Aging population. As boomers age, there is a drop in their purchasing needs for homes, baby cribs, lawn movers, etc. drop. Demographically, the U.S. is seeing a shift in population, which is lowering the demand for many consumer purchases. Across the board, lower demand means lower prices.

Deleverage.  Many consumers and businesses witnessed the harsh realities of too much debt during the great recession, and overall have been more conservative in their use of debt, which results in postponed purchases.

Strong U.S dollar. The relative strength of the U.S. economy compared to the rest of world has been strengthening the dollar, which has helped to lower the cost of imported items here in the U.S.

In light of this information, what should we do?

Lower rates. The Fed’s first line of defense to fight deflation would be to lower interest rates.  Given how low they already are, it’s hard for them to get much lower, but it would be a good bet that we won’t see any of the anticipated increases.

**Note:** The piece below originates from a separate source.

First-principles data

With r2SCAN meta-GGA, we obtain for Sr6YRh(BO3)6 (R-3) (at 600 K) a cubic anharmonicity of the forces at classical thermal amplitudes as a percentage of the harmonic term of 19, a four-phonon percentage of the total scattering rate of heat-carrying phonons of 18 and a percent of lattice heat conduction due to interband phonon tunneling of 40.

Reduce debt. While rates would be low, high debt levels generally would not help if we experienced deflation.  For one, with a stressed economy, future incomes of both consumers and businesses are less predictable, so decreasing required loan payments would certainly seem prudent. Additionally, unlike inflationary times, the dollar becomes more valuable with deflation, so paying debt off early, with less valuable dollars would be easier than later, when the loan balances will be higher relative to the dollar’s increased purchasing power.

Investments in stocks should be done very carefully and preferably with a reputable investment advisor.  If the economy is not as strong, defensive stocks, which can perform well in a down economy, such as consumer staples, may do better, particularly if they pay a dividend, although stock appreciation would likely be limited.  Utilities, particularly regulated utilities, may be a good choice, as consumers will generally need these necessity items and the regulators should help ensure the utility is properly compensated to make a profit. It is always smart to have a strong investment advisor and wealth manager when making any investment decision.

While yield is always nice, with deflation, principal preservation may be a good strategy in itself, as purchasing power would be expected to grow over time due to falling prices.  While filling your mattress with cash is one alternative, a bank account could offer more convenience, and with the added security, and a softer mattress, a better night’s sleep.